Familiarity helps officers recognize students with behavior issues, so problems are addressed before they erupt. Many shootings have been perpetrated by mentally or emotionally disturbed students, and identifying them can head off trouble.

The school also conducts secure-campus drills, in which someone impersonates an intruder. Students, staff and police all react as if the situation is real.

Concord High lost its daily police presence when city budget cuts eliminated three of five school resource officers -- a decision Principal Gary McAdam would like reversed -- but that hasn't lessened the school's effort to recognize students in need of help.

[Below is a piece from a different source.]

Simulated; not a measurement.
{"formula": "CaNi5P3", "space_group": "Cmcm", "property": "electric field gradients and quadrupole couplings", "method": {"name": "r²SCAN", "program": "our DFT code", "known_error": "In our tests on 74 crystals, 83 quadrupole couplings of various elements lay typically 10% from the measured ones, and within 25% four times in five, though small ones can be far off."}, "notes": ["The gradients are for atoms at rest. Vzz is the tensor's principal value of largest size. A coupling is the size of eQVzz/h, for the isotope's tabulated quadrupole moment Q (Stone, IAEA, INDC(NDS)-0833, 2021). A site's number counts its element's sites in the structure's order."], "caution": "Some of these results are doubtful; see the notes after them.", "values": {"sites": {"Ca": {"Vzz_1e21_V_per_m2": 0.21, "asymmetry": 0.16, "Vzz_axis": "along a", "isotope": "43Ca", "quadrupole_coupling_size_MHz": 0.204, "highest_NQR_line_MHz": 0.044}, "Ni1": {"Vzz_1e21_V_per_m2": -2.66, "asymmetry": 0.73, "isotope": "61Ni", "quadrupole_coupling_size_MHz": 10.4, "highest_NQR_line_MHz": 5.66}, "Ni2": {"Vzz_1e21_V_per_m2": -1.26, "asymmetry": 0.43, "isotope": "61Ni", "quadrupole_coupling_size_MHz": 4.93, "highest_NQR_line_MHz": 2.54}, "Ni3": {"Vzz_1e21_V_per_m2": -1.14, "asymmetry": 0.76, "isotope": "61Ni", "quadrupole_coupling_size_MHz": 4.45, "highest_NQR_line_MHz": 2.43}, "P1": {"Vzz_1e21_V_per_m2": 1.55, "asymmetry": 0.4}, "P2": {"Vzz_1e21_V_per_m2": -1.22, "asymmetry": 0.23}}}, "structure": {"cell": {"a": 3.538, "b": 11.588, "c": 11.409}, "sites": [["Ca", "4c", 0, 0.1602, 0.25], ["Ni", "4a", 0, 0, 0], ["Ni", "8f", 0, 0.1988, 0.5705], ["Ni", "8f", 0, 0.4513, 0.1449], ["P", "4c", 0, 0.8833, 0.25], ["P", "8f", 0, 0.3811, 0.5404]], "relaxed_in": "r²SCAN", "starting_structure": "a calculated one from the Alexandria database"}, "ground_state": {"method": "r²SCAN", "program": "our DFT code", "energy_above_hull_meV_per_atom": 0, "magnetic_order": "none"}, "notes_on_the_results": {"notes": ["The gradient at Ni1, Ni2 and Ni3 is less sure than the known error says. In our repeats of gradients over 0.3 × 10²¹ V/m² that passed our other checks, our DFT code's and VASP's sizes differed by over a quarter at 17 of 48 sites of Ni and 12 of 44 of Ir, against 4% of all others.", "At Ni1, Ni2, Ni3, P1 and P2, a coarser mesh of k-points may change the gradient by up to a quarter, or by 0.04 × 10²¹ V/m² where it is small."]}, "run_times": {"this_property": ["Our DFT code, r²SCAN single point with electric field gradients, 2 runs (18 atoms): 27 s (450 k-points) and 38 s (768 k-points) on 16 vCPUs (AMD EPYC)."]}}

"I think being proactive is important," he said. "We have campus supervisors here when kids are out of class, and we have a teen counseling service with volunteers who identify kids who are struggling or have issues. The key to stopping violence is recognizing trouble beforehand rather than reacting afterward."

Erik Faulkner, principal of Oakley's Freedom High, pinpoints the fallacy of the armed-guard-on-every-campus plan: "Our campus is 58 acres, and the school has multiple entry points. Unless we put a wall around us, I don't see one armed person being the answer."

The gun epidemic is a multifaceted issue, he said, calling for better mental health care, restrictions on assault weapons and high-capacity magazines and unrelenting emphasis on emergency preparedness.

"We have staff throughout campus, and they're aware of their surroundings. They're constantly on the lookout."

It appears educators have given this a lot more thought than the NRA has. We say that, of course, with all due respect.